Reputation: 23
Given a data frame df:
Column A: [0, 1, 3, 4, 6]
Column B: [0, 0, 0, 0, 0]
The goal is to conditionally replace values in column B. If column A's values exist in a set assginedToA
, we replace the corresponding values in column B with a constant b
.
For example: if b=1 and assignedToA={1,4}, the result would be
Column A: [0, 1, 3, 4, 6]
Column B: [0, 1, 0, 1, 0]
My code for finding the A values and write B values into it looks like this:
df.loc[df['A'].isin(assignedToA),'B']=b
This code works, but it is really slow for a huge dataframe. Do you have any advice, how to speed this process up?
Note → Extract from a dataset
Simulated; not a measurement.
{"formula": "CuAuZn3", "space_group": "Cmcm", "property": "orbital make-up of the electronic states", "method": {"name": "r²SCAN, with Löwdin's projections of the states", "program": "our DFT code", "known_error": "In our tests on 61 crystals, our DFT code and VASP agreed within 0.05 eV on a centre and 1 point on a share nine times in ten, but another choice of orbitals often changes a share by 10 to 60% of itself, and typically moves a centre by 0.1 eV, or by 0.3 for an early metal's d and 0.7 for a metal's p."}, "notes": ["Our DFT code projects the states on free atoms' orbitals, made orthogonal by Löwdin's method, and our own script averages over energy, so counts and shares are approximate.", "A shell's centre is the mean energy of the middle 80% of its filled states, over all its element's atoms, and its marks are the means around their 10% and 90% points. Its count includes its share of the bonds, so a formally empty shell has one too.", "In our tests against measurement (in arXiv:1505.05245 and arXiv:2007.11150), r²SCAN put the d states of Zn and Cd 1.6 to 3.2 eV too high.", "Energies are from the Fermi level, and states are counted down to −12 eV, or −17 for Zn 3d. A shell may have gaps between its marks, so its centre is a mean and needn't be a level. Weight in a distant band can pull a mark far out, and the centre too.", "Densities of states are of both spins, and are converged to about 5%, except beside narrow peaks and in dips. Those at the Fermi level are averaged over about 0.1 eV, so beside a steep edge they take in its tail.", "These states are calculated without spin–orbit coupling, which would split Au 5d."], "caution": "Some of these results are doubtful; see the notes after them.", "structure": {"cell": {"a": 3.877, "b": 18.671, "c": 3.894}, "sites": [["Cu", "4c", 0, 0.1478, 0.25], ["Au", "4c", 0, 0.3485, 0.25], ["Zn", "4c", 0, 0.5508, 0.25], ["Zn", "4c", 0, 0.75, 0.25], ["Zn", "4c", 0, 0.9509, 0.25]], "relaxed_in": "r²SCAN", "starting_structure": "a calculated one from the Alexandria database"}, "values": {"filled_shells": {"Cu 3d": {"electrons_per_atom": 9.8, "centre_eV": -3.15, "lower_mark_eV": -4.5, "upper_mark_eV": -2.5}, "Au 5d": {"electrons_per_atom": 9.8, "centre_eV": -5.53, "lower_mark_eV": -7.4, "upper_mark_eV": -3.7}, "Zn 3d": {"electrons_per_atom": 10.0, "centre_eV": -7.96, "lower_mark_eV": -8.6, "upper_mark_eV": -7.2}}, "states_at_the_fermi_level_per_eV_per_atom": 0.23, "mean_states_per_eV_per_atom_in_ranges_from_the_fermi_level": {"−1.5 to 0 eV": 0.28, "−0.3 to 0 eV": 0.24, "0 to 0.3 eV": 0.23, "0 to 1.5 eV": 0.24}, "shares_at_the_fermi_level_percent": {"Cu 3d": 6, "Au 5d": 5, "Zn 3d": 1, "the rest": 88}, "states_at_the_fermi_level_per_eV_per_atom_of_its_element": {"Cu 3d": 0.065, "Au 5d": 0.052, "Zn 3d": 0.005}}, "ground_state": {"method": "r²SCAN", "program": "our DFT code", "energy_above_hull_meV_per_atom": 39, "magnetic_order": "none"}, "notes_on_the_results": {"notes": ["Within 1.5 eV of the Fermi level the density of states, per eV and atom and averaged over about 0.1 eV, is highest (0.32) at −1.30 eV. Within 1.5 eV of the Fermi level it is lowest (0.21) at +0.65 eV.", "The rest of the states lies in shells that aren't named, such as most elements' outer s, or in no orbital, as between the atoms. At the Fermi level it is so large that the named shells are a poor description. Most metals' empty p shells aren't projected on, so their neighbours' counts and shares take in part of that weight."]}, "run_times": {"this_property": ["Our DFT code, r²SCAN single point with density of states (10 atoms, 9×9×9 k-mesh, 17×17×17 k-mesh for the density of states): 57 s on 16 vCPUs (AMD EPYC)."]}}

The dataframe df has around 5 Million rows and assignedToA
has a maximum of 7 values.
Upvotes: 2
Views: 435
Reputation: 164693
You may find a performance improvement by dropping down to numpy
:
df = pd.DataFrame({'A': [0, 1, 3, 4, 6],
'B': [0, 0, 0, 0, 0]})
def jp(df, vals, k):
B = df['B'].values
B[np.in1d(df['A'], list(vals))] = k
df['B'] = B
return df
def original(df, vals, k):
df.loc[df['A'].isin(vals),'B'] = k
return df
df = pd.concat([df]*100000)
%timeit jp(df, {1, 4}, 1) # 8.55ms
%timeit original(df, {1, 4}, 1) # 16.6ms
Upvotes: 2